Because the API also allows you to use weights as implicit time deltas, you can also do weird and unadvisable things like compute the Sharpe of an asset over the last 1 million shares traded.
Speed improvements come from my random walk through c++ design idioms. I also implemented a 'swap' procedure for the running standard deviation which incorporates a Welford's method addition and removal into a single step. I do not believe that Welford's method is the fastest algorithm for a summarizing moment computation: probably a two pass solution to compute the mean first, then the centered moments is faster. However, for the case of running moments computations, Welford's method probably is the fastest.

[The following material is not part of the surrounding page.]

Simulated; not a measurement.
{"formula": "Ni3S2", "space_group": "Cmcm", "property": "magnetic moments under pressure", "method": {"name": "r²SCAN, from cells of slightly less and more volume with the shape and atoms relaxed, at 0 K", "program": "dft", "known_error": "In our tests of r²SCAN on three strongly magnetic metals, the net moment's fall with pressure was within 12% of the measured one in two of them, but three times too small in YFe₂, and in 29 crystals whose d ln m/d ln V was 1 or more, another meta-GGA found no magnetic order in half, and typically differed by a factor of two in the rest."}, "caution": "Some of these results are doubtful; see the notes after them.", "structure": {"cell": {"a": 3.219, "b": 11.11, "c": 6.795}, "sites": [["Ni", "4c", 0, 0.4643, 0.25], ["Ni", "8f", 0, 0.3337, 0.5684], ["S", "4a", 0, 0, 0], ["S", "4c", 0, 0.2593, 0.25]], "relaxed_in": "r²SCAN", "starting_structure": "a calculated one from the Open Quantum Materials Database"}, "values": {"log_moment_slope_with_log_volume": null, "hydrostatic_bulk_modulus_GPa": 136}, "ground_state": {"method": "r²SCAN", "program": "dft", "energy_above_hull_meV_per_atom": 137, "magnetic_order": "antiferromagnetic"}, "notes_on_the_results": {"notes": ["With 2% less and more volume (steps of 0.02 in ln V), and the shape and atoms relaxed, in the same magnetic order, the pressure changes by +2.96 and −2.49 GPa, which is a bulk modulus of 136 GPa. Each 1% of volume changes a by 0.36%, b by 0.36% and c by 0.28%.", "The integral of the spin density's size, which is 0.23 μB per atom, changes by −14.15% when squeezed and by +24.95% when stretched. Those make no single slope, as where the spin state changes. The squeezed side alone gives a d ln m/d ln V of 7.07 and the stretched side 12.48, and neither counts as a result.", "The remaining notes are on the crystal's structure and ground state.", "The crystal lies 137 meV per atom above another structure of this formula, a measured one (COD 9000564) in space group R32.", "Only some starts reach its moments, and DFT often gives such a metal moments that the real one lacks, so this one's may not be real."]}, "run_times": {"this_property": ["r²SCAN relaxation in a fixed cell, 7 runs (20 atoms, 392 k-points, spin-polarised): from 53 s to 2.3 min (both of those: 3 steps) on 16 vCPUs, summing to 9.3 min."]}}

Here is an example of the speedups seen in the 0.2.0 release. Again,
I am cherry picking the running standard deviation computation, but I
believe most methods have seen at least some modest improvements in speed.
I compute the base sd
of the data just a baseline to compare times
in two different versions. Here are timings under the 0.2.0 code:
options(width=180)
options(digits=2)
library(fromo)
library(microbenchmark)
set.seed(1234)
x <- rnorm(1e5)
fromo_running_sd <- function(x) {
running_sd3(x,window=1000,na_rm=FALSE,restart_period=10000L)
}
gc()
used (Mb) gc trigger (Mb) max used (Mb)
Ncells 5.2e+06 279 9.7e+06 516 9.7e+06 516
Vcells 5.9e+07 451 2.8e+08 2146 8.9e+08 6816
# compute sd(x) as a reference
microbenchmark(sd(x),
fromo_running_sd(x),
times=1000L)
Unit: microseconds
expr min lq mean median uq max neval cld
sd(x) 304 308 331 321 339 501 1000 a
fromo_running_sd(x) 1409 1448 1637 1502 1688 32200 1000 b
Under the old 0.1.3 code:
Unit: microseconds
expr min lq mean median uq max neval cld
sd(x) 457 473 498 488 508 767 1000 a
fromo_running_sd(x) 4183 4523 5168 4730 5623 66529 1000 b
I would call this a win, except you might interpret it as meaning the old code was crap. Also, I worry about the maximum time taken, which suggests some kind of lurking boo-boo.